Minimal abundant packings and choosability with separation

Abstract

A (v, k, t) packing of size b is a system of b subsets (blocks) of a v-element underlying set such that each block has k elements and every t-set is contained in at most one block. P(v, k, t) stands for the maximum possible b. A packing is called abundant if \(b> v\). We give new estimates for P(v, k, t) around the critical range, slightly improving the Johnson bound and asymptotically determine the minimum \(v=v_0(k,t)\) when abundant packings exist.
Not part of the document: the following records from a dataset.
DFT results

Q: What does rVV10 give for the neutral Zr<sub>i</sub> defect in Sn<sub>2</sub>Zr<sub>2</sub>S<sub>7</sub>Se (space group Pm) (24-atom cell, from the pure elements)?
A: The formation energy is -3.73 eV.

Task: estimate the MACE-MPA-0 (machine-learned potential) result for the neutral V<sub>Fe</sub> defect (next to 6 Fe, 2 Ga and 5 Ge) in GaFe<sub>4</sub>Ge<sub>3</sub> (space group R3) (32-atom cell, from the pure elements).
Answer: formation energy 0.70 eV

Task: estimate the r²SCAN+D3(BJ)-ATM result for the neutral V<sub>O</sub> defect (3-fold site) in TaYO<sub>4</sub> (space group Pmn2<sub>1</sub>) (24-atom cell, from the pure elements).
Answer: formation energy 6.54 eV

Q: What does PET-OMAD-S (machine-learned potential) give for the neutral Hf<sub>W</sub> defect in WTa<sub>2</sub>HfSi<sub>2</sub> (space group Fmm2) (36-atom cell, from the pure elements)?
A: The formation energy is -0.90 eV.

Q: What does HSE06 hybrid DFT give for the neutral V<sub>Ga</sub> defect in GaInPd<sub>2</sub>Ti<sub>2</sub> (space group P-6m2) (36-atom cell, from the pure elements) (remark: doubtful: it includes the strain energy of another functional's geometry)?
A: The formation energy is 1.60 eV.

Task: estimate the HSE06 hybrid DFT result for a neutral Sn-on-Sr antisite in Sr2Mg6Sn3 (space group P31m) (33-atom cell, from the pure elements) (remark: doubtful: it includes the strain energy of another functional's geometry).
Answer: formation energy 2.62 eV

Task: estimate the r2SCAN meta-GGA result for the neutral V<sub>Nb</sub> defect in Nb<sub>4</sub>BaLi<sub>3</sub>O<sub>12</sub> (space group Im-3) (40-atom cell, from the pure elements).
Answer: formation energy 12.79 eV

Task: estimate the GGA-PBEsol result for the neutral O<sub>i</sub> defect in KSO<sub>4</sub> (space group P-1) (24-atom cell, from the pure elements).
Answer: formation energy 0.63 eV

Task: estimate the DFT-LDA result for the neutral V<sub>Se</sub> defect (site 1 of 3) in La<sub>8</sub>P<sub>3</sub>Se<sub>5</sub> (space group R-3m) (32-atom cell, from the pure elements) (remark: doubtful: it includes the strain energy of another functional's geometry).
Answer: formation energy 4.88 eV

Q: What does rev-vdW-DF2 give for the neutral H<sub>i</sub> defect in Sn<sub>8</sub>Cu<sub>7</sub>Au (space group P2/m) (32-atom cell, from the pure elements) (remark: doubtful: it includes the strain energy of another functional's geometry)?
A: The formation energy is 1.01 eV.

Task: estimate the PET-OMat-S (machine-learned potential) result for the neutral V<sub>Ni</sub> defect in Ni<sub>2</sub>PtRh<sub>5</sub> (space group I4/mmm) (32-atom cell, from the pure elements).
Answer: formation energy 1.52 eV

Q: What does MACE-MPA-0+D3(BJ) (machine-learned potential) give for the neutral O<sub>i</sub> defect in TiBa<sub>2</sub>Se<sub>4</sub> (space group P2<sub>1</sub>/m) (28-atom cell, from the pure elements)?
A: The formation energy is -2.00 eV.

Q: What does r²SCAN+rVV10 give for the neutral V<sub>Sn</sub> defect (next to 3 Ge and 1 Sn) in Sn<sub>2</sub>GeSi (space group P-6m2) (32-atom cell, from the pure elements) (remark: doubtful: it includes the strain energy of another functional's geometry)?
A: The formation energy is 2.84 eV.

Task: estimate the BEEF-vdW result for a neutral Sr vacancy (12-fold site) in Sr3Mn2O7 (space group I4/mmm) (48-atom cell, from the pure elements) (remark: not the ground state; doubtful: it includes the strain energy of another functional's geometry).
Answer: formation energy 8.53 eV

Q: What does MACE-MPA-0 (machine-learned potential) give for the neutral V<sub>Ag</sub> defect in AgPd<sub>2</sub>Ca<sub>3</sub> (space group P4/mmm) (24-atom cell, from the pure elements)?
A: The formation energy is 0.67 eV.

Q: What does TM give for the neutral V<sub>U</sub> defect (site 1 of 2) in UCa<sub>3</sub>O<sub>6</sub> (space group R-3) (40-atom cell, from the pure elements) (remark: doubtful: it includes the strain energy of another functional's geometry)?
A: The formation energy is 19.84 eV.

Task: estimate the SCAN+rVV10 result for the neutral Pt<sub>Al</sub> defect in Al<sub>4</sub>PtSi (space group P4/mmm) (24-atom cell, from the pure elements) (remark: doubtful: it includes the strain energy of another functional's geometry).
Answer: formation energy -0.70 eV

Q: What does r2SCAN meta-GGA give for a neutral Sc-on-Ga antisite in Sc2CuGa2 (space group P4/mbm) (30-atom cell, from the pure elements)?
A: The formation energy is 1.82 eV.

Task: estimate the PET-MAD-S 1.6 (machine-learned potential) result for a neutral Zn vacancy (site 2 of 2) in MgHg2Zn2Te5 (space group Cm) (30-atom cell, from the pure elements).
Answer: formation energy 2.15 eV

Q: What does HSE06 hybrid DFT give for a neutral O vacancy in Sr3AlO4H (space group I4/mcm) (36-atom cell, from the pure elements) (remark: doubtful: it includes the strain energy of another functional's geometry)?
A: The formation energy is 6.32 eV.

Q: What does DFT-LDA give for the neutral V<sub>Se</sub> defect (next to 4 Ni) in GaNi<sub>5</sub>Se<sub>8</sub> (space group I-4m2) (28-atom cell, from the pure elements) (remark: doubtful: it includes the strain energy of another functional's geometry)?
A: The formation energy is 2.07 eV.

Task: estimate the DFT-LDA result for the neutral V<sub>Al</sub> defect (site 2 of 2) in Al<sub>3</sub>In<sub>3</sub>B<sub>2</sub>N<sub>8</sub> (space group Cmm2) (32-atom cell, from the pure elements) (remark: doubtful: it includes the strain energy of another functional's geometry).
Answer: formation energy 7.98 eV

Task: estimate the DFT-LDA result for the neutral V<sub>Rb</sub> defect in BiK<sub>2</sub>Rb (space group Fm-3m) (32-atom cell, from the pure elements) (remark: doubtful: it includes the strain energy of another functional's geometry).
Answer: formation energy 0.83 eV

Task: estimate the AM05 result for the neutral F<sub>i</sub> defect in HfRaS<sub>3</sub> (space group Amm2) (30-atom cell, from the pure elements) (remark: doubtful: it includes the strain energy of another functional's geometry).
Answer: formation energy -1.90 eV

Task: estimate the SevenNet-l3i5 (machine-learned potential) result for the neutral V<sub>Co</sub> defect (8-fold site) in Co<sub>5</sub>Si<sub>3</sub> (space group P6<sub>3</sub>/mcm) (32-atom cell, Co-rich).
Answer: formation energy 0.75 eV

Q: What does MACE-MPA-0 (machine-learned potential) give for the neutral N<sub>Al</sub> defect (site 1 of 4) in Al<sub>4</sub>GaN<sub>5</sub> (space group Cm) (50-atom cell, from the pure elements)?
A: The formation energy is 9.74 eV.

Task: estimate the N12 result for the neutral V<sub>Ni</sub> defect (site 1 of 4) in Ni<sub>9</sub>TaSb<sub>2</sub> (space group P4/mmm) (48-atom cell, from the pure elements) (remark: doubtful: it includes the strain energy of another functional's geometry).
Answer: formation energy 2.34 eV

Q: What does r2SCAN meta-GGA give for the neutral V<sub>Ni</sub> defect (site 2 of 3) in Ni<sub>3</sub>La<sub>4</sub>Sb<sub>8</sub> (space group P-4m2) (30-atom cell, from the pure elements)?
A: The formation energy is 0.11 eV.

Q: What does GGA-PBEsol give for the neutral Al<sub>As</sub> defect (next to 4 Al) in Al<sub>5</sub>GaP<sub>4</sub>As<sub>2</sub> (space group P3m1) (36-atom cell, from the pure elements)?
A: The formation energy is 3.68 eV.

Q: What does BEEF-vdW give for a neutral Mo vacancy in MoNi9Ga2 (space group P4/mmm) (48-atom cell, from the pure elements) (remark: doubtful: it includes the strain energy of another functional's geometry)?
A: The formation energy is 1.21 eV.

Task: estimate the HSE06 hybrid DFT result for the neutral Hf<sub>K</sub> defect in HfK<sub>2</sub>PoO<sub>6</sub> (space group Fm-3m) (30-atom cell, from the pure elements) (remark: doubtful: it includes the strain energy of another functional's geometry).
Answer: formation energy -1.84 eV

Q: What does r²SCAN+D3(BJ) give for a neutral S vacancy (site 4 of 4) in Hf2ZrTaS8 (space group P2/m) (24-atom cell, from the pure elements)?
A: The formation energy is 3.46 eV.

For a graph G and a positive integer c, let \(\chi _\ell (G,c)\) be the minimum value of k such that one can properly color the vertices of G from any assignment of lists L(v) such that \(|L(v)|=k\) for all \(v\in V(G)\) and \(|L(u)\cap L(v)|\le c\) for all \(uv\in E(G)\). Kratochvíl, Tuza and Voigt in 1998 asked to determine \(\lim _{n\rightarrow \infty } \chi _\ell (K_n,c)/\sqrt{cn}\) (if it exists). Using our bound on \(v_0(k,t)\), we prove that the limit exists and equals 1. Given c, we find the exact value of \(\chi _\ell (K_n,c)\) for infinitely many n.